1.) Provide 2 examples where you feel your author clearly used research methods to gather info about the topic being written about. Please provide quotes from the novel for each example and THOROUGHLY explain why you chose that quote and why you feel the novelist was also a researcher.
When I first began reading this book, I was under the impression that a Japanese man, born and raised in Japan, had wrote this book. Imagine my surprise when I realized the author was born in Tennessee! However, the author of this book has done a great deal of research which he used to write a completely fiction work. After I finished the book, I found myself wondering how he had conducted his research to find all the facts he used in this book. As I flipped to the acknowledgements, I found that he spoke with a few women who used to be geisha.
The research Arthur Golden conducted in Memoirs of a Geisha that I founder most interesting was how the geisha put their make-up on. In pages 70-75, Arthur Golden gives a detailed description of what it took the geisha Hatsumomo, to complete her make-up.
”She took some time to wipe her hands clean on a rag, and then moistened one of her flat makeup brushes in a dish of water and rubbed it in the makeup until she had a chalky white paste. She used this to paint her face and neck, but left her eyes bare, as well as the area around the lips and nose [...] she dampened some smaller brushes and used them to fill in the cutouts [...]. Now she moistened her pigment sticks and used them to rub a reddish blush onto her cheeks. The fashion at that time was to leave the upper lip unpainted, which made the lower lip look fuller [...] and this is what Hatsumomo did. Now Hatsumomo took the twig of paulownia wood she’d shown me earlier and lit it with a match.
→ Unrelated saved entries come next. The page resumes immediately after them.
Simulation summary

InBi2Se4 in R-3m, #166, two-dimensional structure, 1-layer by v2-sregTM → density of states within about 0.2 eV of the Fermi level 0.679 states/eV per atom
Ba6Mg2In(001) in Fmmm, #69, thickness t = 9.1 Å by r²SCAN (remark: doubtful) → density of states within about 0.2 eV of the Fermi level 1.150 states/eV per atom
Mg4Rh2SnGe(11-20) in P-6m2, #187, thickness t = 4.4 Å by HSE06 → density of states within about 0.2 eV of the Fermi level 0.645 states/eV per atom
Mg2LaSnGe(100) in I4mm, #107, thickness t = 13.2 Å by PBEsol → density of states within about 0.2 eV of the Fermi level 0.663 states/eV per atom
BaPb3(0001) in R-3m, #166, thickness t = 5.7 Å by HSE06 (remark: doubtful) → density of states within about 0.2 eV of the Fermi level 0.453 states/eV per atom
Y2IrNi(010) in P2_1/m, #11, thickness t = 8.1 Å by vdW-DF → density of states within about 0.2 eV of the Fermi level 0.644 states/eV per atom
Ru4Pt3 in I4/mmm, (110) surface, 9.5 Å film by HSE06 → density of states within about 0.2 eV of the Fermi level 0.804 states/eV per atom
HfPd8Al2(001) in Immm, #71, thickness t = 12.2 Å by MS-B86bl → density of states within about 0.2 eV of the Fermi level 0.329 states/eV per atom
LaCu2GaSn in P4/nmm, (100) surface, 4.4 Å film by r²SCAN+SOC → density of states within about 0.2 eV of the Fermi level 0.812 states/eV per atom
TaMo(100) in P4/nmm, #129, thickness t = 9.6 Å by HSE12s (remark: doubtful) → density of states within about 0.2 eV of the Fermi level 0.762 states/eV per atom
BaIr2BAs in I4mm, #107 by r²SCAN+SOC → density of states within about 0.2 eV of the Fermi level 0.282 states/eV per atom
V4Rh5(110) in I4/mmm, #139, thickness t = 11.3 Å by LDA → density of states within about 0.2 eV of the Fermi level 1.256 states/eV per atom, spin polarisation near the Fermi level 29.60 %, largest spin moment on one atom 1.391 μB
half-Heusler MgPdSb(110), thickness t = 11.1 Å by r²SCAN+SOC → density of states within about 0.2 eV of the Fermi level 0.373 states/eV per atom
RhNi3Al4 in P4/mmm, #123 by r²SCAN → density of states within about 0.2 eV of the Fermi level 0.361 states/eV per atom
La2Pd6In(10-11) in P-3m1, #164, thickness t = 7.7 Å by PBEsol → density of states within about 0.2 eV of the Fermi level 0.395 states/eV per atom
MoCoNi(11-20) in P3m1, #156, thickness t = 5.2 Å by TM → density of states within about 0.2 eV of the Fermi level 1.176 states/eV per atom, spin polarisation near the Fermi level -34.81 %, largest spin moment on one atom 1.565 μB
RuNi2Cu2 in R-3m, #166 by r²SCAN → density of states within about 0.2 eV of the Fermi level 0.791 states/eV per atom
La3Au2As4 in C2/m by r²SCAN+rVV10 → density of states within about 0.2 eV of the Fermi level 0.283 states/eV per atom
HfTi3P2 in I4mm, #107 by PBEsol → density of states within about 0.2 eV of the Fermi level 0.544 states/eV per atom, shear modulus (Hill average) 90.43 GPa, Young's modulus (Hill average) 229.7 GPa, elastic constant C11 242.3 GPa, elastic constant C12 143.2 GPa, elastic constant C13 98.59 GPa
CoNi2 in P-3m1, #164 by r²SCAN → density of states within about 0.2 eV of the Fermi level 1.007 states/eV per atom, mean Fermi velocity 3.583 10⁵ m/s, spin polarisation near the Fermi level -73.03 %, largest spin moment on one atom 1.897 μB
CaNbRh2 in P4/mmm, (110) surface, 6.7 Å film by r²SCAN+D3(BJ) → density of states within about 0.2 eV of the Fermi level 0.838 states/eV per atom
TiPd4Al3 in R-3m, (11-20) surface, 6.5 Å film by WC → density of states within about 0.2 eV of the Fermi level 0.558 states/eV per atom
Co2NiAl in I-4m2, #119 by HSE06 → density of states within about 0.2 eV of the Fermi level 0.372 states/eV per atom, spin polarisation near the Fermi level -27.16 %, largest spin moment on one atom 1.911 μB
MoNi2(001) in Cmcm, #63, thickness t = 6.2 Å by WC → density of states within about 0.2 eV of the Fermi level 0.849 states/eV per atom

After it had burned for a few seconds she blew it out cooled it with her finger-tips, and then went back to the mirror to draw in her eyebrows with the charcoal.”
I also found the research he did about a geisha’s mizuage, which is the losing of her virginity to a man who pays a very generous price to have the privlege of taking her virginity. When picking the men a geisha think would be interested in the mizuage, she presents them with ekubo.
“Mameha went to a confectioner’s shop that same week and ordered on my behalf a kind of sweet-rice cake we call ekubo, which is the Japanese word for dimple. We call them ekubo because they have a dimple in the top with a tiny red circle in the center; some people think they look very suggestive” (Golden, 1997, p. 278).
2.) How does the author hook in the reader at the beginning of the novel? Please provide 2 quotes from the novel and THOROUGHLY explain why you chose those quotes and why you feel the novelist did what he/she did.
The author hooks in the reader by starting the book as if the main character is speaking right to you. It as if she is telling the reader her story herself, over tea. I say this because the very first paragraph of the book starts out like this:
“Suppose that you and I were sitting in a quiet room overlooking a garden, chatting and sipping at our cups of green tea while we talked about something that had happened a long while ago…” (Golden, 1997, p. 1).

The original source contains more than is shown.